Slurm submission problem

Hi,

When I submit several slurm jobs on “priavate-dpt-cpu” partition, the status of some of the jobs are shown to be “launch failed requeued held”. Can you guide me on what can be the issue and how to sort it out?

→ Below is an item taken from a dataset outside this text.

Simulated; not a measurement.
{"formula": "Ta8Nb21", "space_group": "I4/m", "property": "electric field gradients and quadrupole couplings", "method": {"name": "r²SCAN", "program": "dft", "known_error": "In our tests on 74 crystals, 83 quadrupole couplings of various elements lay typically 10% from the measured ones, and within 25% four times in five, though small ones can be far off."}, "notes": ["The gradients are for atoms at rest. Vzz is the tensor's principal value of largest size. A coupling is the size of eQVzz/h, for the isotope's tabulated quadrupole moment Q (Stone, IAEA, INDC(NDS)-0833, 2021). A site's number counts its element's sites in the structure's order.", "Spin–orbit coupling is left out, which can move the gradients at and beside Ta. In our tests it moved some heavy elements' by next to nothing, and Bi's in Bi₂Se₃ by over half."], "caution": "Some of these results are doubtful; see the notes after them.", "structure": {"cell": {"a": 17.813, "c": 3.295}, "sites": [["Ta", "8h", 0.104, 0.241, 0], ["Ta", "8h", 0.3804, 0.5517, 0], ["Nb", "2a", 0, 0, 0], ["Nb", "8h", 0.0348, 0.4133, 0], ["Nb", "8h", 0.0688, 0.8266, 0], ["Nb", "8h", 0.1372, 0.6554, 0], ["Nb", "8h", 0.2074, 0.4838, 0], ["Nb", "8h", 0.2753, 0.3104, 0]], "relaxed_in": "r²SCAN", "starting_structure": "a guess, made by putting other elements into another crystal's structure, and relaxing or resizing it with learned potentials"}, "values": {"sites": {"Ta1": {"Vzz_1e21_V_per_m2": 2.83, "asymmetry": 0.15, "isotope": "181Ta", "quadrupole_coupling_size_MHz": 217, "highest_NQR_line_MHz": 46.3}, "Ta2": {"Vzz_1e21_V_per_m2": 1.43, "asymmetry": 0.21, "isotope": "181Ta", "quadrupole_coupling_size_MHz": 110, "highest_NQR_line_MHz": 23.4}, "Nb1": {"Vzz_1e21_V_per_m2": -0.09, "asymmetry": 0.0, "Vzz_axis": "along c", "isotope": "93Nb", "quadrupole_coupling_size_MHz": 0.693, "highest_NQR_line_MHz": 0.115}, "Nb2": {"Vzz_1e21_V_per_m2": -0.71, "asymmetry": 0.2, "Vzz_axis": "at right angles to c", "isotope": "93Nb", "quadrupole_coupling_size_MHz": 5.49, "highest_NQR_line_MHz": 0.912}, "Nb3": {"Vzz_1e21_V_per_m2": -0.77, "asymmetry": 0.76, "Vzz_axis": "at right angles to c", "isotope": "93Nb", "quadrupole_coupling_size_MHz": 5.93, "highest_NQR_line_MHz": 0.94}, "Nb4": {"Vzz_1e21_V_per_m2": -1.26, "asymmetry": 0.34, "Vzz_axis": "at right angles to c", "isotope": "93Nb", "quadrupole_coupling_size_MHz": 9.76, "highest_NQR_line_MHz": 1.61}, "Nb5": {"Vzz_1e21_V_per_m2": -0.87, "asymmetry": 0.58, "Vzz_axis": "at right angles to c", "isotope": "93Nb", "quadrupole_coupling_size_MHz": 6.75, "highest_NQR_line_MHz": 1.09}, "Nb6": {"Vzz_1e21_V_per_m2": -0.97, "asymmetry": 0.55, "Vzz_axis": "at right angles to c", "isotope": "93Nb", "quadrupole_coupling_size_MHz": 7.47, "highest_NQR_line_MHz": 1.21}}}, "ground_state": {"method": "r²SCAN", "program": "dft", "energy_above_hull_meV_per_atom": 2, "magnetic_order": "none"}, "notes_on_the_results": {"notes": ["At Nb1, a coarser mesh of k-points changes the gradient by 24%.", "At Nb2, a coarser mesh of k-points changes the gradient by 10%.", "At Nb3, a coarser mesh of k-points changes the gradient by 11%.", "At Nb6, a coarser mesh of k-points changes the gradient by 8%.", "By Löwdin's projections, Nb4's d orbitals hold 4.37 electrons, and dxy + dx²−y² − (dxz + dyz)/2 − dz² is 0.00, with z along the axis of Vzz; Nb5's d orbitals hold 4.38 electrons, and dxy + dx²−y² − (dxz + dyz)/2 − dz² is 0.00, with z along the axis of Vzz; Nb6's d orbitals hold 4.38 electrons, and dxy + dx²−y² − (dxz + dyz)/2 − dz² is +0.02, with z along the axis of Vzz. These counts move charge from anions to cations, so they compare only between sites with like neighbours, and to about 0.03 electron. A positive imbalance makes Vzz more positive, but uneven p orbitals, which aren't counted, often outweigh it.", "At Ta1 and Ta2, a coarser mesh of k-points may change the gradient by up to a quarter, or by 0.04 × 10²¹ V/m² where it is small."]}, "run_times": {"this_property": ["r²SCAN single point with electric field gradients, 2 runs (29 atoms): 27 s (135 k-points) and 56 s (324 k-points) on 16 vCPUs (Intel Xeon).", "r²SCAN single point (29 atoms, 160 k-points): 59 s on 16 vCPUs (Intel Xeon).", "Together these used 38 vCPU-minutes."]}}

For reference, here is my batch script:

#!/bin/bash
#SBATCH -J psE_p9s1p1        #Jobname
#SBATCH -e ps_p9_s1_kmp1_emcee-err_%j.error  #Jobname error file
#SBATCH -o ps_p9_s1_kmp1_emcee-out_%j.out    #Jobname out file  
#SBATCH -n 20                       # Number of tasks
#SBATCH -t 00-10:00              # Runtime in D-HH:MM
#SBATCH --mem-per-cpu=4000
#SBATCH -p private-dpt-cpu

module load GCC/7.3.0-2.30  OpenMPI/3.1.1 Valgrind/3.14.0 GSL/2.5 OpenBLAS/0.3.1 FFTW/3.3.8
srun -n 20 cosmosis --mpi  euclid_results/ini_files/ps_kmp1_emcee.ini

Thank you,
Azadeh

edit: code formating

1 Like

Hi there,

sorry for the delay.

Your problem was probably due to the Slurm version difference, fixed last Wednesday 17th (cf. Current issues on Baobab and Yggdrasil - #32 by Yann.Sagon ), sorry for the inconvenience.

Can you try again to confirm that everything is OK now?

Thx, bye,
Luca